● **What you have to do**: According to the review of The Strangers, in which city do the four Métis women live?

● **Passage shown**:
1,231 reviews1,387 followers
July 22, 2023
This is an incredible book, and an incredibly bleak one. If it works for you, it is pretty much the emotional equivalent of getting dragged through broken glass. But it is very well-written, very real, full of understanding and empathy for people usually dismissed and marginalized by society—so I hope people will read it, both for understanding’s sake and just because it’s an excellent novel. There aren’t too many writers these days who can get me this invested in their characters, even worrying about what will happen to them after the book is over!

The Strangers follows four Métis women living in Winnipeg, over about five years—three generations of one family, but circumstances have torn them apart so that they are now almost strangers to each other. Phoenix begins the novel in her late teens, giving birth in prison and struggling with rage and depression. Her bookish younger sister, Cedar-Sage, is in foster care, about to be sent to live with the father she’s never known and his new family. Their mother, Elsie, is on the streets, struggling with drug addiction and self-hatred. And in flashback chapters we also meet her embittered mother, Margaret, and see some of the origins of the family’s trauma.

This is a character-driven story, and Vermette takes real risks with the characters; the book presents such an authentic picture of high-crisis poverty and addiction and trauma, never taking the easy way out. But you come to understand these complex people and what made them and how in better circumstances they might have been completely different. Everyone will love Cedar-Sage of course, she has this combination of admirable determination and smarts with so much vulnerability and loneliness that you just want to hug her the whole book. I felt similarly about Elsie—Elsie is a mess, she’s a bit pitiful and I wanted her to be able to do better, but it’s also so very clear how she wound up this way. She’s a sensitive person who has had an awful life, beginning with her mother’s constant rejection and contempt and then with more trauma on top of (probably stemming from) that. Her chapters reminded me of In the Realm of Hungry Ghosts and its examination of how people wind up addicts. But it’s important to note—in her chapters, as in all of them—that this isn’t a hopeless book. There is warmth here, and possibility: the question is just whether it will be enough.

Phoenix is a tougher character: she has also had an awful life and you can see how she wound up in prison and how she might have turned out differently, and empathize with her current lousy situation. At the same time, she clearly has a violence problem and while I wanted her to get help, I didn’t exactly want her to get out. And then there’s Margaret, who is pretty much a textbook narcissist. She is impressively awful—as in, I was impressed Vermette was willing to write a major character this awful, while still feeling authentic and frighteningly relatable. (I think I need to re-examine my own tendencies toward annoyance and resentment after reading this character. Fortunately, I don’t have kids!) She’s not quite the villain of the piece—and under different circumstances she’d also have been a better person—but she seemed to me to have a much higher level of agency and malice than the others in her ruining her own and her family’s lives.

● **Source information**:
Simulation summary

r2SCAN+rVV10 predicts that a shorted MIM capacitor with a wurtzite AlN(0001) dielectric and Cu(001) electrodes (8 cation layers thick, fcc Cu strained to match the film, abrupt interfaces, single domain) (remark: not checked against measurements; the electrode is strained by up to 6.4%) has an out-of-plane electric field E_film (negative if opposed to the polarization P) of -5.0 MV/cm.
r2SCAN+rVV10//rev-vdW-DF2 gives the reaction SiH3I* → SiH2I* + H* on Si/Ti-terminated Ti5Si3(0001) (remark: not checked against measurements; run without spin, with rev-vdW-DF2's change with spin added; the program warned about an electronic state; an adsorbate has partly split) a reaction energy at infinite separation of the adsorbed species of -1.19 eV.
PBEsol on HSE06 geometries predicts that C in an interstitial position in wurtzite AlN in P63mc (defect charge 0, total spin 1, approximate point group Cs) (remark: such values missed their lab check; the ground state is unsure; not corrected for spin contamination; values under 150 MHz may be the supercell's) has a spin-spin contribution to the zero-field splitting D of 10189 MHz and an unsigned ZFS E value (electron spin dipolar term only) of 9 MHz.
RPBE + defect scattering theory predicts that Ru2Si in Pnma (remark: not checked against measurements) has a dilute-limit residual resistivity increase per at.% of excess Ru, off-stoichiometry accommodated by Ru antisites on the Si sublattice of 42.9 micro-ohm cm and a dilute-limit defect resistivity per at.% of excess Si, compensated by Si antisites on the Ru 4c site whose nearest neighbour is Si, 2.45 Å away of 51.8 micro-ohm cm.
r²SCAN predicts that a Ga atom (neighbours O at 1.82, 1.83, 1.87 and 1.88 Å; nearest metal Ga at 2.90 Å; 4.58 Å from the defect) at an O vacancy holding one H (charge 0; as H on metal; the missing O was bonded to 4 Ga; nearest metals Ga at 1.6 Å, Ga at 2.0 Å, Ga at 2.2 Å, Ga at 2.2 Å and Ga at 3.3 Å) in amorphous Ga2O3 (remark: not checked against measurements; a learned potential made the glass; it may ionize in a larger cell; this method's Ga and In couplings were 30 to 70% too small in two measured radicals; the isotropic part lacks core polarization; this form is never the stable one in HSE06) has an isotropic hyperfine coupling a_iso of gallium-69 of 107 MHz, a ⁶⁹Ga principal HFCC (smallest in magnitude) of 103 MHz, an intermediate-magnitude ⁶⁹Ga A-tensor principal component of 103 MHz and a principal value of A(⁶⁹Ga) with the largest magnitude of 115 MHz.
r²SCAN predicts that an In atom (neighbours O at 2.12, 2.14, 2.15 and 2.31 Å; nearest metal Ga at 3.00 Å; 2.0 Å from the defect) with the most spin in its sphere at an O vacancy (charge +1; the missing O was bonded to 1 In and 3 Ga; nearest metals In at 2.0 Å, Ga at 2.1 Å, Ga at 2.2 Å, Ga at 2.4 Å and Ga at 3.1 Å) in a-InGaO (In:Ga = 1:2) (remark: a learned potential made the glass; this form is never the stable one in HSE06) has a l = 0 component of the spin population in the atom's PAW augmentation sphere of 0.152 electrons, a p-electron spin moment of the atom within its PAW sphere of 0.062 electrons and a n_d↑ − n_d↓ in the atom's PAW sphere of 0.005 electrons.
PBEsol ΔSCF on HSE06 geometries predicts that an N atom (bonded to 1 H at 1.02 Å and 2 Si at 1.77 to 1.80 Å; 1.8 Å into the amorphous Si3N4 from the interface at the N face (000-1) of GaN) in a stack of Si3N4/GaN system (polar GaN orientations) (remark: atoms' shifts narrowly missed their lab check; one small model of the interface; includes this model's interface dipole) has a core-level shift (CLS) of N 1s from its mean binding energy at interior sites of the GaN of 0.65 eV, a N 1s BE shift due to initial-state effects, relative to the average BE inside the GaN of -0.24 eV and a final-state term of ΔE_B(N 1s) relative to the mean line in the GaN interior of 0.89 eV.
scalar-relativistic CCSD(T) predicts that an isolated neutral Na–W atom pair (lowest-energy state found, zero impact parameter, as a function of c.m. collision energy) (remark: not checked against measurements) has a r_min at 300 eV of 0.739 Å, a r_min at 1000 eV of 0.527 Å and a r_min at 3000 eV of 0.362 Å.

● **Exercise answer**: Winnipeg